(PAGE EXCERPT):
----
Floor Tolerance Classes: All you need to know

All you need to know

Floor Tolerance Classes

Concrete floors can be laid to a range of accuracies depending on the floors immediate or future usage. Floor designers, architects and engineers should assess the requirements of the floor and suggest a specific tolerance finished floors surface should be laid / finished to. It is vital that the tolerance worked to is the correct one for the floors intended usage. Specifying too high a tolerance will result in laying methods and costs that are unnecessary, whilst specifying to low a tolerance may result in a floor that is not fit for purpose.

Floors can be surveyed post installation to check if they have been laid to comply with the tolerances required. It is vital that the installers fully understand the tolerances they are laying to and adjust their laying and finishing methods, plant and labour accordingly as rectifying out of tolerance floors is time consuming and expensive.

Flatness vs Levelness

For many internal ground floors the most suitable tolerances to be worked to are ‘free movement classifications’ (FM) as defined in TR34 by The Concrete Society. A floor is classified as ‘free movement‘ if it can be driven around freely by vehicles such as forklifts, without too many obstacles such as columns or walls. Areas within 1.5 meters of walls, columns or obstacles are excluded from free movement assessment as vehicles cannot freely move in these areas. The properties measured in FM surveys are Levelness & Flatness.

As this exaggerated diagram shows, a floor may be level but not flat, or may be flat but not level.

Measurement of Elevation Heights

How to calculate levelness

Levelness (Property E) is measured by a theodolite or dumpy level or a very accurate laser level, which would measure elevation heights at points on a 3m x 3m grid. The height difference between adjacent points 3m apart is then assessed and the difference in these two heights in millimetres gives the Property E value for the relationship between those two points.
----
(ASSIGNED TASK):
Answer these questions from the page excerpt on floor tolerance classes.
1. Which organization defines the "free movement classifications" in TR34?
2. How close to walls, columns or obstacles must an area be to be left out of free movement assessment?
3. What size of grid is used for the points at which elevation heights are measured?
----
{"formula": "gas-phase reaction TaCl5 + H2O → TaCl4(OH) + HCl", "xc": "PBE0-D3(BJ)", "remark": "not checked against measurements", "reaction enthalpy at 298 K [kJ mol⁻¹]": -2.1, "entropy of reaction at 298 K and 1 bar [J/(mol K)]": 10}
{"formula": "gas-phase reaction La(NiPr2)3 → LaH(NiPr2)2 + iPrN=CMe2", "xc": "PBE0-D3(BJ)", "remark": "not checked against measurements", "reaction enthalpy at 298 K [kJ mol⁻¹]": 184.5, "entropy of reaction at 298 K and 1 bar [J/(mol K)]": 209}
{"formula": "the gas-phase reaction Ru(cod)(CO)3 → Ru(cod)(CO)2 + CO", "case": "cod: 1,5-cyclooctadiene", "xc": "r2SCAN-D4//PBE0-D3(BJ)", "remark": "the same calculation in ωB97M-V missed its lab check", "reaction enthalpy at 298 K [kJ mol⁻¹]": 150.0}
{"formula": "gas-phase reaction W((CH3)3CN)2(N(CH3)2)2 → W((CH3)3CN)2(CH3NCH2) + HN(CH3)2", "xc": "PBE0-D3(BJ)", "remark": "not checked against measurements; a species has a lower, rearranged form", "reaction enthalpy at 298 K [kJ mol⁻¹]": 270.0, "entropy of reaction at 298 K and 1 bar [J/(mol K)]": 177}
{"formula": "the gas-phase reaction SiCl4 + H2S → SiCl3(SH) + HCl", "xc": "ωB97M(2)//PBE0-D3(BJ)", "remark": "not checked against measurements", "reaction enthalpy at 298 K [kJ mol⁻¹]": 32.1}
----
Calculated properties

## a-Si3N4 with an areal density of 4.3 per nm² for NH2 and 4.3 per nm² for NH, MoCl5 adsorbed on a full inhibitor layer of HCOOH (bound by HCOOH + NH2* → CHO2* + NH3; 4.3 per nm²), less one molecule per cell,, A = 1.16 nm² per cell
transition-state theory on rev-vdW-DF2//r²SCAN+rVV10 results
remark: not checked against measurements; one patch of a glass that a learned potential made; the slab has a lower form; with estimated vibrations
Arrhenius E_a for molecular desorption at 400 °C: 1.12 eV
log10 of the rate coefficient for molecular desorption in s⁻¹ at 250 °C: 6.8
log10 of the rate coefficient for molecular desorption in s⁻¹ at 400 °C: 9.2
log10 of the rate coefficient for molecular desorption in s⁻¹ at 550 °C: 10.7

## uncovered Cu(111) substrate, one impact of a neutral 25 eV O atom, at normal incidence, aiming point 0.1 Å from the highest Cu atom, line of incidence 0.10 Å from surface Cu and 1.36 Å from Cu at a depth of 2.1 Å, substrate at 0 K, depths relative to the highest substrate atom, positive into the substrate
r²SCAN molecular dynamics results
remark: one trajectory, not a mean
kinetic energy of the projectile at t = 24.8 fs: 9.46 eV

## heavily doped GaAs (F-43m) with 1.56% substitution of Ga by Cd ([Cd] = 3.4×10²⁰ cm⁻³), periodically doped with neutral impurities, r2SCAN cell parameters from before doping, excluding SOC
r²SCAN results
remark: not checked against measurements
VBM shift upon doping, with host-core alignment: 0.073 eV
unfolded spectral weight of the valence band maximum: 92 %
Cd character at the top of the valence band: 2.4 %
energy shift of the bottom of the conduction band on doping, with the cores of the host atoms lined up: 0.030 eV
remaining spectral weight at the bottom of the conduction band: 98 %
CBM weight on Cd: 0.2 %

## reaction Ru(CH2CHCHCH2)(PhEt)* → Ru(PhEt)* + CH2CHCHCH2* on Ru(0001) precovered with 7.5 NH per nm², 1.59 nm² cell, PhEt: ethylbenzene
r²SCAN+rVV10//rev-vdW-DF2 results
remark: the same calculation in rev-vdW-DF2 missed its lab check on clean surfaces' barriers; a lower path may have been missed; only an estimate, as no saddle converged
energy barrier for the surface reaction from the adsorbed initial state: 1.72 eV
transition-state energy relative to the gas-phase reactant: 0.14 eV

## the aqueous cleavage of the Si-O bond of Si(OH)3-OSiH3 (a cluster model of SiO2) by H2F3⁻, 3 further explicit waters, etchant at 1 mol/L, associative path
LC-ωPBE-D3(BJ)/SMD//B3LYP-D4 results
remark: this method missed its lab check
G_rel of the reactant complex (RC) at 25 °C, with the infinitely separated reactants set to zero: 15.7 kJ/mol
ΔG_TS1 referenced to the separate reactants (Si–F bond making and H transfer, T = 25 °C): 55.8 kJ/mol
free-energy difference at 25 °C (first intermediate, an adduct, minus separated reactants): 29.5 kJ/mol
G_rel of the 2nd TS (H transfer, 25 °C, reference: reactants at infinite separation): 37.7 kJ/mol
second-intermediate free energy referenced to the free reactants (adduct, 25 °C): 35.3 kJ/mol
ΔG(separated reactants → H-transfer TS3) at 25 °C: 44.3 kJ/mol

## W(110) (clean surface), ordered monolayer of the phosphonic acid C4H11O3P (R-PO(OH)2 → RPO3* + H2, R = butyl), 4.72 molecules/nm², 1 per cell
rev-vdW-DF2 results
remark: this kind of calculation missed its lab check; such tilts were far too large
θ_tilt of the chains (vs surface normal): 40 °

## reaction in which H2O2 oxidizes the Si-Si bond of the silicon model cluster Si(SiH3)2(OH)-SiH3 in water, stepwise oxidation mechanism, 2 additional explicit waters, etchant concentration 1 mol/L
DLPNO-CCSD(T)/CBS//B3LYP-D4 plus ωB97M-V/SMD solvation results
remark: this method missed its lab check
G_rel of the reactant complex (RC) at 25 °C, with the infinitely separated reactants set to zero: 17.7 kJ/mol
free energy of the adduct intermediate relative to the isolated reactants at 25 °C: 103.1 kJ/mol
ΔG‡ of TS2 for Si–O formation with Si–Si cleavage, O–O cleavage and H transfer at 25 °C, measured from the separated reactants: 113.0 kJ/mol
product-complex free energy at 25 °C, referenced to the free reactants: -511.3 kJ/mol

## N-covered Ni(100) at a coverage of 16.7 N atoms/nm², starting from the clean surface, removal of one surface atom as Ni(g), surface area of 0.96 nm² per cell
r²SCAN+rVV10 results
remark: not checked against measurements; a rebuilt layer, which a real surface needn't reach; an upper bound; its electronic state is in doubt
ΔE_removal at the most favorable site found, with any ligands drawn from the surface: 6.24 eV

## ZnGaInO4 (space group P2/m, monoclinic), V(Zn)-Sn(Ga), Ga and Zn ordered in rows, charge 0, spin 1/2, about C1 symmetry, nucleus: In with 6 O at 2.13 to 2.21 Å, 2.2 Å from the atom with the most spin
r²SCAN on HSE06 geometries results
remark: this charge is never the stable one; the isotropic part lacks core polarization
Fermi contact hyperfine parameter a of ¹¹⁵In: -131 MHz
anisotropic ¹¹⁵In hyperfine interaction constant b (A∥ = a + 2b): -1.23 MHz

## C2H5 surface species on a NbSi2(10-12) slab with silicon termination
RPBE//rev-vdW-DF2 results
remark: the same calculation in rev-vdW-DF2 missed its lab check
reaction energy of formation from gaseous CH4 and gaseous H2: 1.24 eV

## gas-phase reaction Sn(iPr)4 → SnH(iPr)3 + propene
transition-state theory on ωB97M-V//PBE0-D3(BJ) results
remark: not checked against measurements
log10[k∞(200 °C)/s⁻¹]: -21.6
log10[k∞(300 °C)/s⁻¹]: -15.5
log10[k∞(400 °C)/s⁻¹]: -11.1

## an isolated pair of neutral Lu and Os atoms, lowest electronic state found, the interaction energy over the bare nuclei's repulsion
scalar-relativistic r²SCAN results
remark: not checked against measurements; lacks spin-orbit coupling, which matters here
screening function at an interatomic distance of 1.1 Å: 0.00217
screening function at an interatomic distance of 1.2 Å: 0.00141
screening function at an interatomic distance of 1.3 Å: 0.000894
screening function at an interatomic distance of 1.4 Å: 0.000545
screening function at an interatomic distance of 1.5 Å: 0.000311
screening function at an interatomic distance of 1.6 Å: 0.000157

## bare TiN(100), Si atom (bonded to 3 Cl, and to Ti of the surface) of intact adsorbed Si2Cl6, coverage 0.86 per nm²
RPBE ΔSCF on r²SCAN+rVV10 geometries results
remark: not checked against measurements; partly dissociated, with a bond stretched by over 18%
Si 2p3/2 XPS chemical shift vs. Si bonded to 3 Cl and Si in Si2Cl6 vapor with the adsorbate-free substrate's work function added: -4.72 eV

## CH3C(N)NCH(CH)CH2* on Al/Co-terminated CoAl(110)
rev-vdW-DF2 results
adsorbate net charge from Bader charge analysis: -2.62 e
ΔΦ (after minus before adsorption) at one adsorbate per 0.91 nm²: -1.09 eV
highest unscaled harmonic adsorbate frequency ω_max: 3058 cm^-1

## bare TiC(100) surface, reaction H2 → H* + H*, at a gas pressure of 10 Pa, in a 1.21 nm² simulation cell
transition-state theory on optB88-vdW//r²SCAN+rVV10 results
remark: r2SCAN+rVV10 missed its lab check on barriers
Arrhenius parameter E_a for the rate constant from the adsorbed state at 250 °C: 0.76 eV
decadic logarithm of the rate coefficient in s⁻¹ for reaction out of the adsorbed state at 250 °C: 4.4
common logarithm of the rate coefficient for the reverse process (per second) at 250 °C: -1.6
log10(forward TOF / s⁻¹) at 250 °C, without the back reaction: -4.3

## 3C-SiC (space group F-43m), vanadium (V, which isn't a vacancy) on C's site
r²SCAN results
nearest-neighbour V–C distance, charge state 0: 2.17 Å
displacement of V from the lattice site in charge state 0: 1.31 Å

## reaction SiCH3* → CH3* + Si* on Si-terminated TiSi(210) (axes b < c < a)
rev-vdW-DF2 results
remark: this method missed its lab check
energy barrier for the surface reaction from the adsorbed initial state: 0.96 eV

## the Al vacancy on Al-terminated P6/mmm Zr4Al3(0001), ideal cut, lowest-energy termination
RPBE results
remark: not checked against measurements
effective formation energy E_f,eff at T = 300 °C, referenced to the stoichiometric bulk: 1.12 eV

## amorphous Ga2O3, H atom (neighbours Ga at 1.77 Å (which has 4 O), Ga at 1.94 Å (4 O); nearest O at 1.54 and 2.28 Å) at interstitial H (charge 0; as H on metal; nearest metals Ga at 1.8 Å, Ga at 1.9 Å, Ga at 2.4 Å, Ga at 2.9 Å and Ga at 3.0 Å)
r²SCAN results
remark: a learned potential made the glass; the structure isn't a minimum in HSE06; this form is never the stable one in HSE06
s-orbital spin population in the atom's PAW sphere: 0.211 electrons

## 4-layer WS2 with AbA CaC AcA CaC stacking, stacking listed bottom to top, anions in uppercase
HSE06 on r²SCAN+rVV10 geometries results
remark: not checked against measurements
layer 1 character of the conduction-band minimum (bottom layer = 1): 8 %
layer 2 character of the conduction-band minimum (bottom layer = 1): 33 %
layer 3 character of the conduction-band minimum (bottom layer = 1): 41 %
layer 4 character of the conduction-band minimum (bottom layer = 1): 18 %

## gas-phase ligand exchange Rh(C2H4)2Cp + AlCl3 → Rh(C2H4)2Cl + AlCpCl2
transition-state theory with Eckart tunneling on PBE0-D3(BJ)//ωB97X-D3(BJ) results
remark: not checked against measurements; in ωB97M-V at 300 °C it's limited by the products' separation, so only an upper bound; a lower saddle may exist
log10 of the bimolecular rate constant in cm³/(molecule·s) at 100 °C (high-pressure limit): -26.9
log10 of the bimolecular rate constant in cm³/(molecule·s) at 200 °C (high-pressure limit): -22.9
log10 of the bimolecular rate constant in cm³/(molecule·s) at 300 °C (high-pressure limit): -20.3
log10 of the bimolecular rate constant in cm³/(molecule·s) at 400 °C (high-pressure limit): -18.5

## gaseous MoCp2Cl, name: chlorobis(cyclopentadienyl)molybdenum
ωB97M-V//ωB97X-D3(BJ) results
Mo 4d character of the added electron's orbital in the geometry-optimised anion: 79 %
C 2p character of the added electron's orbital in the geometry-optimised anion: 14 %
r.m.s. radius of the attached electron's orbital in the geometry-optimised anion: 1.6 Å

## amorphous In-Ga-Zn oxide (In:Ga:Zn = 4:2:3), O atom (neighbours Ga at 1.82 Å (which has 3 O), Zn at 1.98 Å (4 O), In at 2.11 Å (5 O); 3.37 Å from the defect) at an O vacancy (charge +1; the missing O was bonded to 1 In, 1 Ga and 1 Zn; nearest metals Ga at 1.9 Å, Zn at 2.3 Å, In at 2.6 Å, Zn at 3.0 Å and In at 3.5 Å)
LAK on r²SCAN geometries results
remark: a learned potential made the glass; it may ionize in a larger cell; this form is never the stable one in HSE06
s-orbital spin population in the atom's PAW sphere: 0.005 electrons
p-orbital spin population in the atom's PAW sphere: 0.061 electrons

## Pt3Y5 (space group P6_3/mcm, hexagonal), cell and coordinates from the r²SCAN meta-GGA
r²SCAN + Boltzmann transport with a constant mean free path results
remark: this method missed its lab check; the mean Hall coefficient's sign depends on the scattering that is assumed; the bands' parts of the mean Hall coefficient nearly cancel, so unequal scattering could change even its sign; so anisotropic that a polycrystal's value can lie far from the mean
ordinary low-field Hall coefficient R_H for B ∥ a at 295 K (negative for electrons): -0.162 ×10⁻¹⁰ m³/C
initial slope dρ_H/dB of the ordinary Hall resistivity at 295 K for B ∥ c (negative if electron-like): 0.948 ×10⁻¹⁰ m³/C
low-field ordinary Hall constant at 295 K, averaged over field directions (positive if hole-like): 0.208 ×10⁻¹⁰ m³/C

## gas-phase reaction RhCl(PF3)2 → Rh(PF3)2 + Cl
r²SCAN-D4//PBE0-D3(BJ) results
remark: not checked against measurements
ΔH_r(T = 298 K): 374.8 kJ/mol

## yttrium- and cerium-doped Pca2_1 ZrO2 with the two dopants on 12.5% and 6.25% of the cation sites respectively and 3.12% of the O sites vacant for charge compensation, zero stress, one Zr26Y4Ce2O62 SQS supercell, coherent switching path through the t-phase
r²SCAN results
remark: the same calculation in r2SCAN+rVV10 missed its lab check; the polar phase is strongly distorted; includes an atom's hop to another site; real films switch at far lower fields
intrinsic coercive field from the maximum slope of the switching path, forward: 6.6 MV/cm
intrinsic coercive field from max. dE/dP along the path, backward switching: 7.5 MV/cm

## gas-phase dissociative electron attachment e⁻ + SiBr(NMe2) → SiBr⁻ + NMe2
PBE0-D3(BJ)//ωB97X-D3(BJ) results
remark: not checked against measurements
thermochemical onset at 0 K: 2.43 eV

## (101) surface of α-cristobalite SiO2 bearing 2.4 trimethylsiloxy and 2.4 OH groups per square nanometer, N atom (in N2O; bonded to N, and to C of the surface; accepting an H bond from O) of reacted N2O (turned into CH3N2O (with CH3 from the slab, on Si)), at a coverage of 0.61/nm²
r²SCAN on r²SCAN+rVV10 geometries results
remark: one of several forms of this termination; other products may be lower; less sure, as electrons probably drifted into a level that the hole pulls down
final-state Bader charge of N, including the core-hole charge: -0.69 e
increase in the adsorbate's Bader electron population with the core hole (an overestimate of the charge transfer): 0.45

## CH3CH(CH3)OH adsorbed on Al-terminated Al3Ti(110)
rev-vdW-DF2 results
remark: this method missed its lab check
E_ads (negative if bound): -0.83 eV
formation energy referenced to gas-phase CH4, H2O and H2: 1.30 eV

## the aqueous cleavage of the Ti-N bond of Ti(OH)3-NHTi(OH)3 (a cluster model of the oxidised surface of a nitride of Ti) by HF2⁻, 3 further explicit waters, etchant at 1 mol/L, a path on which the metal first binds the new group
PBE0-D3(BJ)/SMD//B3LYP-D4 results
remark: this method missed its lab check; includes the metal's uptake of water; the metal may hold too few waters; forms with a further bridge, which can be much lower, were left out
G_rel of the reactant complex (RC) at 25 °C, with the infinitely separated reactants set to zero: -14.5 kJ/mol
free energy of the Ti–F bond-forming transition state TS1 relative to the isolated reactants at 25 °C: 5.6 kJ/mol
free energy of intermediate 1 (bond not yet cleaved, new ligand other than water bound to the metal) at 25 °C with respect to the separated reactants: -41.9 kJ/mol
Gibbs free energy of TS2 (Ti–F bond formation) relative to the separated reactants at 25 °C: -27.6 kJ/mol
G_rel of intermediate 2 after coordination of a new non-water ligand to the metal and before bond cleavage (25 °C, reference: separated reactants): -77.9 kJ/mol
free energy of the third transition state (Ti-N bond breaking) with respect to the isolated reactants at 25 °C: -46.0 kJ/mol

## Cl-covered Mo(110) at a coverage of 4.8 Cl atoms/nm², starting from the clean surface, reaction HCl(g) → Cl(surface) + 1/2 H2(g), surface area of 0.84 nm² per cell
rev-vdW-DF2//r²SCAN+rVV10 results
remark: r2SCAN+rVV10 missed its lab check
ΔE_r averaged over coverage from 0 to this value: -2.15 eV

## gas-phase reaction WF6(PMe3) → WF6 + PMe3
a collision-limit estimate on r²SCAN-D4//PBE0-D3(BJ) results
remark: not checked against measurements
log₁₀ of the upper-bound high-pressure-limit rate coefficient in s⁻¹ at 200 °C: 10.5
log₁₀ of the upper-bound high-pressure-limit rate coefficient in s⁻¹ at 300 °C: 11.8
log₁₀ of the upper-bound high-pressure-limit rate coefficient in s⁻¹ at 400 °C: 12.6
----
(ANSWER SECTION):
1. The Concrete Society.
2. Within 1.5 meters.
3. A 3m x 3m grid.